Task details -
Each line below from the one containing "compound; space group;" through the one containing "First-principles data" is to be given again exactly, and no line outside that span.
--- Dataset extract ---
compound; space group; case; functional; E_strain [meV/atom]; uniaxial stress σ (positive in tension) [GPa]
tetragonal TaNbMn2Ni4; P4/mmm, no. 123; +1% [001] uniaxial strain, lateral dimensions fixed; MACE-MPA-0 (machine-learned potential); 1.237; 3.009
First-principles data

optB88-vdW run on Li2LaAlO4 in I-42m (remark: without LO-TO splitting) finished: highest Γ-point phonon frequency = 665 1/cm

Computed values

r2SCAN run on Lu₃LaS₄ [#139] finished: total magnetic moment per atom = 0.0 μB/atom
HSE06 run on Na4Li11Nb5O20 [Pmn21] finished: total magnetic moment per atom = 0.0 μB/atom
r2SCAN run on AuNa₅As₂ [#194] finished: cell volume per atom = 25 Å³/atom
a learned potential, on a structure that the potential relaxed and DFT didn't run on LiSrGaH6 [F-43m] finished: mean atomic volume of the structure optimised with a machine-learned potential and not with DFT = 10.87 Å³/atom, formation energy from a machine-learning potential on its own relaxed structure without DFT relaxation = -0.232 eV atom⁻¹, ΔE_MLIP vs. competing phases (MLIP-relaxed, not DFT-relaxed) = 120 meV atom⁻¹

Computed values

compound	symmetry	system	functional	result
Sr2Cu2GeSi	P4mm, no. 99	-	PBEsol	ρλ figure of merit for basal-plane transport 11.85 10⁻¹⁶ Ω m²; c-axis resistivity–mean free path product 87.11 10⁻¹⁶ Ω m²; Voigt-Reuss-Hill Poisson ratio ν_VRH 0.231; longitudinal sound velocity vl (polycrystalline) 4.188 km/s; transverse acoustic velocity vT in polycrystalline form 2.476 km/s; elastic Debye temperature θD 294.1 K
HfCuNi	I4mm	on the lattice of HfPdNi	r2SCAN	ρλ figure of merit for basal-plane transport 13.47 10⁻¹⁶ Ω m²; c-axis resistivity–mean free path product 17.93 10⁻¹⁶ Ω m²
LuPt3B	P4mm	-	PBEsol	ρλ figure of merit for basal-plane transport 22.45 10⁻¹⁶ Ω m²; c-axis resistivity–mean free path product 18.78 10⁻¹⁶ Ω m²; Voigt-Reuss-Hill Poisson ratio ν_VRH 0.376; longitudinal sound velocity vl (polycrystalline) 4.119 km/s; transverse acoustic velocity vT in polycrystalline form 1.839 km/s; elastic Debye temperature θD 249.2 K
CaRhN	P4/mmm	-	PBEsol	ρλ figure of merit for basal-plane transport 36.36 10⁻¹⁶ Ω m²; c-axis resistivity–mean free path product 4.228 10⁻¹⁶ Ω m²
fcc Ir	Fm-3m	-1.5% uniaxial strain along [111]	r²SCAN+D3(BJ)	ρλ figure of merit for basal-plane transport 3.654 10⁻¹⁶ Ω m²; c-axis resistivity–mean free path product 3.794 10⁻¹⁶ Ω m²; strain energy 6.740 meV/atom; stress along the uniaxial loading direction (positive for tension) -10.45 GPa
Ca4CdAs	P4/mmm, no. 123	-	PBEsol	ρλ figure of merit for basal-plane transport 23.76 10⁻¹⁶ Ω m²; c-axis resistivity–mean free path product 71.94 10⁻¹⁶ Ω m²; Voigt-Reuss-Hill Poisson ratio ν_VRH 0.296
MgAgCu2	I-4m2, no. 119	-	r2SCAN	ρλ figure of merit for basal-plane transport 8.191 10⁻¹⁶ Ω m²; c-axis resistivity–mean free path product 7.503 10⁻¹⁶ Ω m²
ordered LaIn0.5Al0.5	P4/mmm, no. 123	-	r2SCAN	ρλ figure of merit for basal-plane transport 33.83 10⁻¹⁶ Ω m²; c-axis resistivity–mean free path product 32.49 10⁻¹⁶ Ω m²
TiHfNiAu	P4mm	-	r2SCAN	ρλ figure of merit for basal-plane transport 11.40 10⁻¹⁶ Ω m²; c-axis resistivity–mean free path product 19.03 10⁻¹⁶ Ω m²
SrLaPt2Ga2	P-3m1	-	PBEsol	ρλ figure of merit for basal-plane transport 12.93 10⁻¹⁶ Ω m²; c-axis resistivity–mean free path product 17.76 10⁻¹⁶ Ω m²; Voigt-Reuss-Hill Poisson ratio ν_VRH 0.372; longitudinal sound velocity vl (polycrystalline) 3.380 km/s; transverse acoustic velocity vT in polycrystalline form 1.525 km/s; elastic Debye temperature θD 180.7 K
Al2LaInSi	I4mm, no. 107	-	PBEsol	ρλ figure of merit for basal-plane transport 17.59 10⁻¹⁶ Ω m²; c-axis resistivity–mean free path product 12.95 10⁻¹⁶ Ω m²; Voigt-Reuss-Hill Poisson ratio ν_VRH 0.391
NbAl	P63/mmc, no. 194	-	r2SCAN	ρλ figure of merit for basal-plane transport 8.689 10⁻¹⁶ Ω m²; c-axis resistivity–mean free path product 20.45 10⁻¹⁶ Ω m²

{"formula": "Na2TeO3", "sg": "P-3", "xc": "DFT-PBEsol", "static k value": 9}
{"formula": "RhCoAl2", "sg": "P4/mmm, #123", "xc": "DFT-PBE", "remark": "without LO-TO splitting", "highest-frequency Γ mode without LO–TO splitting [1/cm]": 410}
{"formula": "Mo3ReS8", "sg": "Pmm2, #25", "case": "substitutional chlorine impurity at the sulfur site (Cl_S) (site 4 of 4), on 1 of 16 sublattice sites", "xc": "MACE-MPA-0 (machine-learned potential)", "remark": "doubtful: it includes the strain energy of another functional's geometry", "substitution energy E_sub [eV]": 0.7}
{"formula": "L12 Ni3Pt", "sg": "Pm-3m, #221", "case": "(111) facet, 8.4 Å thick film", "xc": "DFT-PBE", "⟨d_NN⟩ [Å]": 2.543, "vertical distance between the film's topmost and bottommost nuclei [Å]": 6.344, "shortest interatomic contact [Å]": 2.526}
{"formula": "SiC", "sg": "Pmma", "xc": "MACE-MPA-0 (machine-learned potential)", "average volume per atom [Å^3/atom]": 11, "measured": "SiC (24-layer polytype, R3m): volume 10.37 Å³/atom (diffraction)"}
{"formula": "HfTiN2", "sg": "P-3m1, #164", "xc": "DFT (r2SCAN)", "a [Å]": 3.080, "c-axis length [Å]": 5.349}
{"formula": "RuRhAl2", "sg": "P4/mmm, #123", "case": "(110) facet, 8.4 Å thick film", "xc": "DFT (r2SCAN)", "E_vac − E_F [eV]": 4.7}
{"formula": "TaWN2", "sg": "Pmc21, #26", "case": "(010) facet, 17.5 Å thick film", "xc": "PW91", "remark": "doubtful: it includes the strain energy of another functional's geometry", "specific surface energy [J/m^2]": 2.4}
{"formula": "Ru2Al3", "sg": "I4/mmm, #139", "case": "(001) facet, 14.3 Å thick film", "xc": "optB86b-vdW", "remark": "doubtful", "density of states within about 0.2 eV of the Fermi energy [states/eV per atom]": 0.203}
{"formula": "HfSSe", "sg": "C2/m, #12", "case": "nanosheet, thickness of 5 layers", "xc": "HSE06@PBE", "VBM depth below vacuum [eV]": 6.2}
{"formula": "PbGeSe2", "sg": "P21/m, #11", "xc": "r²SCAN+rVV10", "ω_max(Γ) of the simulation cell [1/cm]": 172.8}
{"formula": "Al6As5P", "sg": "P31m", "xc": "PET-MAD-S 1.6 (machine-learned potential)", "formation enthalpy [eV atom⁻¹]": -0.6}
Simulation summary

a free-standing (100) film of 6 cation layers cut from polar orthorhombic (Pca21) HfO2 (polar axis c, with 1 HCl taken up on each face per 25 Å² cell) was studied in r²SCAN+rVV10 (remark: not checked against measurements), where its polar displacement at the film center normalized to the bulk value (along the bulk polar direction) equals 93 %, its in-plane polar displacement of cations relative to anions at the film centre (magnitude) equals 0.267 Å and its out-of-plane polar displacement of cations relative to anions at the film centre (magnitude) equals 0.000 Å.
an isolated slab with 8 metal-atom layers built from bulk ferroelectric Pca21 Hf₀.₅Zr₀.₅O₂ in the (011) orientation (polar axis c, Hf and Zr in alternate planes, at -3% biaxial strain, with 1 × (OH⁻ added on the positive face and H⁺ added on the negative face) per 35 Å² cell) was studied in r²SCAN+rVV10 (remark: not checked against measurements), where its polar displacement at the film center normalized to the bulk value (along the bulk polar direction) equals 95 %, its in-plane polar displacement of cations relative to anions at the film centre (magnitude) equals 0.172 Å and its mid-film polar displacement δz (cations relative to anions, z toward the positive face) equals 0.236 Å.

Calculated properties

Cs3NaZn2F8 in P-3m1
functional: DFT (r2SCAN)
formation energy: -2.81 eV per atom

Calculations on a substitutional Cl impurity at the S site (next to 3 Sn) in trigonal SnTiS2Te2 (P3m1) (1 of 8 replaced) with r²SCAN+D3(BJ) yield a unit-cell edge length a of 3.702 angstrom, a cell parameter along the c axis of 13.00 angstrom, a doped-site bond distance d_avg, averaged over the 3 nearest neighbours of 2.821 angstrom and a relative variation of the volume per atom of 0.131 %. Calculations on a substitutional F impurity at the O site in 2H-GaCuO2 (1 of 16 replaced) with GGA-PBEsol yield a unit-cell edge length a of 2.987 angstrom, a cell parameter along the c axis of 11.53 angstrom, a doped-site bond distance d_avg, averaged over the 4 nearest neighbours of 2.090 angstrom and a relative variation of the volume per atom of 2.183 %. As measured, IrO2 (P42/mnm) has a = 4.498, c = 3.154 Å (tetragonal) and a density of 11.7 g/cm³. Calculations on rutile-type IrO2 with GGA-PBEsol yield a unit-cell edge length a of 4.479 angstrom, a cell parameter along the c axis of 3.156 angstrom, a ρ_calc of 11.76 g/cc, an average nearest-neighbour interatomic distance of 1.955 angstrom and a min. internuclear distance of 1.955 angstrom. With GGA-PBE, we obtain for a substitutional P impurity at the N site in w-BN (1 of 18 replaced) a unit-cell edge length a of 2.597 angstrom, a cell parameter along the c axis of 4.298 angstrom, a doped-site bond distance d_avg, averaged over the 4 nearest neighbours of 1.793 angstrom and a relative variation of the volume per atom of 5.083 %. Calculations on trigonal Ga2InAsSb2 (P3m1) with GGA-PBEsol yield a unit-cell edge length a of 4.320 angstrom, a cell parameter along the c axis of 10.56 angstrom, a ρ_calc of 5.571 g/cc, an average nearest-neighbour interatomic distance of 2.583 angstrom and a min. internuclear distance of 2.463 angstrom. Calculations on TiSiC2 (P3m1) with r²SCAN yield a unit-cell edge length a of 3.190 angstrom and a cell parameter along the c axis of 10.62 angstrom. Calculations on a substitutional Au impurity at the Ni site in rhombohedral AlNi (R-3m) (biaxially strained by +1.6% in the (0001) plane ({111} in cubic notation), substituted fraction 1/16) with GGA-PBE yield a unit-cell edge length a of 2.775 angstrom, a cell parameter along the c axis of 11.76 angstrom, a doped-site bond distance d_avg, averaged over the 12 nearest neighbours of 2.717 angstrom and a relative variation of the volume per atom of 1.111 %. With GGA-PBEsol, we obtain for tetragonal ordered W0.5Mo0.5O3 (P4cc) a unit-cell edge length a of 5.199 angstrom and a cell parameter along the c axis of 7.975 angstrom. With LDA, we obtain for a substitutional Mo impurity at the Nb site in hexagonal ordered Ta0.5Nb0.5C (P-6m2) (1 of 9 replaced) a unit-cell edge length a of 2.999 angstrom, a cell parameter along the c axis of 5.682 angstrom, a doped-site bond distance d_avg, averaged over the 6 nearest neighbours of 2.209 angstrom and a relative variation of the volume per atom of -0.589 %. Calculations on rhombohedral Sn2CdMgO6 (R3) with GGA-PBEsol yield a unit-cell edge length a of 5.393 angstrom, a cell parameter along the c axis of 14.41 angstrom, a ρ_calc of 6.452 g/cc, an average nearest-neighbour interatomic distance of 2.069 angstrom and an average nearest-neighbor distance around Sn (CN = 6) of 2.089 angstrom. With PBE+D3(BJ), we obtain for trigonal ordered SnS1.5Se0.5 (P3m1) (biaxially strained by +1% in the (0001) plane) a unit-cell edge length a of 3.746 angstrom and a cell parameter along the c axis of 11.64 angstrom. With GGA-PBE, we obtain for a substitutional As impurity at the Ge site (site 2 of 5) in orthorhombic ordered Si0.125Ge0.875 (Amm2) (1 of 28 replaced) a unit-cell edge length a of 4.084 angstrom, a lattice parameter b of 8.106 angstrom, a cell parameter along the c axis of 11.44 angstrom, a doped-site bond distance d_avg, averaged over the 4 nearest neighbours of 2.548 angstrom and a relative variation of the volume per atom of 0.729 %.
---
--- Dataset extract ---
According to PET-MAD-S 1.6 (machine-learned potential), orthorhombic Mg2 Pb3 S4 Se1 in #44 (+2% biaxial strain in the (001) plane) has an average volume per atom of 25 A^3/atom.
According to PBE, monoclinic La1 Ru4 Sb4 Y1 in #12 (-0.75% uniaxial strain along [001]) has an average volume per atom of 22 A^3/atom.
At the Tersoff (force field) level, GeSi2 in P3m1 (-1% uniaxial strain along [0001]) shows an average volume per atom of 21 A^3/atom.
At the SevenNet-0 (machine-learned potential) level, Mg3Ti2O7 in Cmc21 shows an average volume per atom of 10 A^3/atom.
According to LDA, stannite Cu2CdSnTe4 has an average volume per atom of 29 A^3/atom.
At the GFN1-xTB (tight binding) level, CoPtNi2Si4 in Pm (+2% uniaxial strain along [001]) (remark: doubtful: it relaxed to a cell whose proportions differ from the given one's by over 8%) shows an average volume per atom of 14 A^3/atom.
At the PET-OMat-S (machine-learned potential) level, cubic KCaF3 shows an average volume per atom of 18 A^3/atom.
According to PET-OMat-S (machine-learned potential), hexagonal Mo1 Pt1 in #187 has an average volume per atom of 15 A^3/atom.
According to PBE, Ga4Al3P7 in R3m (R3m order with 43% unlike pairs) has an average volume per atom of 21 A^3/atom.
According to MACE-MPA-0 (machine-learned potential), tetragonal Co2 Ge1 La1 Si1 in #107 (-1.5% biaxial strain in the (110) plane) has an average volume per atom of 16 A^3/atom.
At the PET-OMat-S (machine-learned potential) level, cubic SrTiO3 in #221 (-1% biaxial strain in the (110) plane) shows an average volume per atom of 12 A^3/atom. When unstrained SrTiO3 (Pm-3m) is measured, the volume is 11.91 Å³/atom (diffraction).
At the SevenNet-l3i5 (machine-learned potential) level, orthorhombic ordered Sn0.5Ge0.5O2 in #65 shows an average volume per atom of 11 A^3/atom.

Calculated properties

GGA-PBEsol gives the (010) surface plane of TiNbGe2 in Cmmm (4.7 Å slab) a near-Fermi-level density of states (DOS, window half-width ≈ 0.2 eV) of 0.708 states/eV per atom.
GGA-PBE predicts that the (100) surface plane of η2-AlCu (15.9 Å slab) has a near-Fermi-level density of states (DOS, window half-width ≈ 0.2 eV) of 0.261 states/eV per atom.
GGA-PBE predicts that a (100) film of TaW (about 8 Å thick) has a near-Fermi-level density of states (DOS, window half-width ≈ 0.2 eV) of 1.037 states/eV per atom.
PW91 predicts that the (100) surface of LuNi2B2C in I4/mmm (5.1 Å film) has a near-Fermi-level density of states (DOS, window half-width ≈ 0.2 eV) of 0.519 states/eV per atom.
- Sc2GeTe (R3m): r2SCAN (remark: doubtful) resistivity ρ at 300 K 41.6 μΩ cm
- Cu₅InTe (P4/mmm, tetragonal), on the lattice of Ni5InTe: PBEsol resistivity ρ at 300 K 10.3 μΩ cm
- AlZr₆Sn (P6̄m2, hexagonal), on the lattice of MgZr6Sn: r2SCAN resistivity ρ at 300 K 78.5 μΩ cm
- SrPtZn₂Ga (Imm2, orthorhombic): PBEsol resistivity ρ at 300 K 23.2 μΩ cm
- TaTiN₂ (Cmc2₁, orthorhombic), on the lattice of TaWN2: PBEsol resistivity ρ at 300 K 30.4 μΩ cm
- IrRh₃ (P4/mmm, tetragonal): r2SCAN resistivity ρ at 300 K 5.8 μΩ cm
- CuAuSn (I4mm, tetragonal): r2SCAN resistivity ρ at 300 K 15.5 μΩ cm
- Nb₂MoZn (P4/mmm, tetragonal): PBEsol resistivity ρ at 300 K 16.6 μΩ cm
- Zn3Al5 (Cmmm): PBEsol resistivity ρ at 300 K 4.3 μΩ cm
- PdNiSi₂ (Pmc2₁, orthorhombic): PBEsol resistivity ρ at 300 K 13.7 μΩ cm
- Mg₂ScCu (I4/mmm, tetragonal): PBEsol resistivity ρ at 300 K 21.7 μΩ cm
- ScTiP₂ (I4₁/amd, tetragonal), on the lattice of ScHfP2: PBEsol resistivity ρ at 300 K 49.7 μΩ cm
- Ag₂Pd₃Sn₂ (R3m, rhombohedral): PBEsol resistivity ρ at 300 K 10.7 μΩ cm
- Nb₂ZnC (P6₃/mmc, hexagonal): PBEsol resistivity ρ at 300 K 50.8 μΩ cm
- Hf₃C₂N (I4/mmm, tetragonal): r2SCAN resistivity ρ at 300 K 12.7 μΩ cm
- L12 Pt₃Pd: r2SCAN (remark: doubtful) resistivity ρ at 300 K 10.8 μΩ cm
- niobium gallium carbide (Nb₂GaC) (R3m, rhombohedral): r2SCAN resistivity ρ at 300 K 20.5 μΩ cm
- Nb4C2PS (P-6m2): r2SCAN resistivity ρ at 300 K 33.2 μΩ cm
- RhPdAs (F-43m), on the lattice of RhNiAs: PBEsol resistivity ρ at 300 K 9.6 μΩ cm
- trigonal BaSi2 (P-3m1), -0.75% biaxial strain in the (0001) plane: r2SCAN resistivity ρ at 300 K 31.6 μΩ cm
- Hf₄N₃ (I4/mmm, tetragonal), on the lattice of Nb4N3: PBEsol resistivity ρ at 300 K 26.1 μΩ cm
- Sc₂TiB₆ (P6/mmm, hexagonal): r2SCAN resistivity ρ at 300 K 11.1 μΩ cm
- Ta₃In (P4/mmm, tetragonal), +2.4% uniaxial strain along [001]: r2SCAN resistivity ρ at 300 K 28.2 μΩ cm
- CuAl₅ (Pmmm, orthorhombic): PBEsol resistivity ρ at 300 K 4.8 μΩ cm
---
--- Dataset extract ---
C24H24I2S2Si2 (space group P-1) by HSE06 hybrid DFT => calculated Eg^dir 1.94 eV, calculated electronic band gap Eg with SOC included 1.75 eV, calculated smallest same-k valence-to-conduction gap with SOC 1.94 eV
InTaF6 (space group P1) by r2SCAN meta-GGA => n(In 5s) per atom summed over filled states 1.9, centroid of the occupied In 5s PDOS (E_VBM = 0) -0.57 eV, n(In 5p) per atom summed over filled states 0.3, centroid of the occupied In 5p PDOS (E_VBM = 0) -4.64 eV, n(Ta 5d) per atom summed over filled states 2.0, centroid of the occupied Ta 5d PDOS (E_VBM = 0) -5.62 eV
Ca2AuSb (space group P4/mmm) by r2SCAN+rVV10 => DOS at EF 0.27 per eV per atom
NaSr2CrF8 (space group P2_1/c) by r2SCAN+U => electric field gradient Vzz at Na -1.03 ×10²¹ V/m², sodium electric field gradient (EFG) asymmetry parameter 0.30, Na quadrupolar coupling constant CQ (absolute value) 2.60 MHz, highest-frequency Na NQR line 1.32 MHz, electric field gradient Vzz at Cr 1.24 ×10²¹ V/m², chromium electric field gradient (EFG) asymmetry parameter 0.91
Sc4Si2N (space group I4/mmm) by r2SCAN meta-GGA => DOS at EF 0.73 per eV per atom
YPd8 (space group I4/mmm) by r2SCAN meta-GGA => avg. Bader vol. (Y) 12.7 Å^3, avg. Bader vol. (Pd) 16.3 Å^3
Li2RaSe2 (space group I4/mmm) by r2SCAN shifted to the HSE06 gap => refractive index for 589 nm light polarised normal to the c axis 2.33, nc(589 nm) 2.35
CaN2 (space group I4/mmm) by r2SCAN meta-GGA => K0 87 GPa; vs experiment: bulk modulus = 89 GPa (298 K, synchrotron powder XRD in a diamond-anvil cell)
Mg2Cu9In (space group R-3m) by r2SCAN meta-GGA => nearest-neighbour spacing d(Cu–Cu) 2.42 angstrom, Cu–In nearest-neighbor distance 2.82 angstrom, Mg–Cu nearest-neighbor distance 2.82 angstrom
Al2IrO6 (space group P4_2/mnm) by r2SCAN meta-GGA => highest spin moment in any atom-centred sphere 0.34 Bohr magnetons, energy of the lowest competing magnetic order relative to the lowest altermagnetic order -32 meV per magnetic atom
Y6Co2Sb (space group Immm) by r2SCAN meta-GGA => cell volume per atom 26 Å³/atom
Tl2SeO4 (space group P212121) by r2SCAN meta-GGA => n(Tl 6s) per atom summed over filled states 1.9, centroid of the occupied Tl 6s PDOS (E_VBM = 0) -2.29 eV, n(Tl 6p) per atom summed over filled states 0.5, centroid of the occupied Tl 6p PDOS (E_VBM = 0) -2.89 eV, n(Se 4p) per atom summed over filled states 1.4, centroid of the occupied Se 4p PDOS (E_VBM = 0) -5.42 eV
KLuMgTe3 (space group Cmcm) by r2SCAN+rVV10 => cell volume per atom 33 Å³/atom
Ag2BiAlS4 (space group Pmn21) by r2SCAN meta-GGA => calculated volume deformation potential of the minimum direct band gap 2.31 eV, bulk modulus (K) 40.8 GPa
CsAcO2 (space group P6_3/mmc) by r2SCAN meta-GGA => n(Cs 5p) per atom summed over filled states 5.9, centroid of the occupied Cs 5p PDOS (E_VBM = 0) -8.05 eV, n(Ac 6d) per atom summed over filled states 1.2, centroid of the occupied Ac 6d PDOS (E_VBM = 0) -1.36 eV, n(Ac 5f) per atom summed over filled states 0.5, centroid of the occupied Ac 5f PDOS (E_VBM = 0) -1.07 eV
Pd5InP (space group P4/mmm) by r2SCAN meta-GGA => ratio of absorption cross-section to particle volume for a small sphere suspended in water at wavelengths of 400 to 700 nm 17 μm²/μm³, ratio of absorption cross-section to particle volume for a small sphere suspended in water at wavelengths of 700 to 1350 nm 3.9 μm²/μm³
---
Solution for this problem -
compound; space group; case; functional; E_strain [meV/atom]; uniaxial stress σ (positive in tension) [GPa]
tetragonal TaNbMn2Ni4; P4/mmm, no. 123; +1% [001] uniaxial strain, lateral dimensions fixed; MACE-MPA-0 (machine-learned potential); 1.237; 3.009
First-principles data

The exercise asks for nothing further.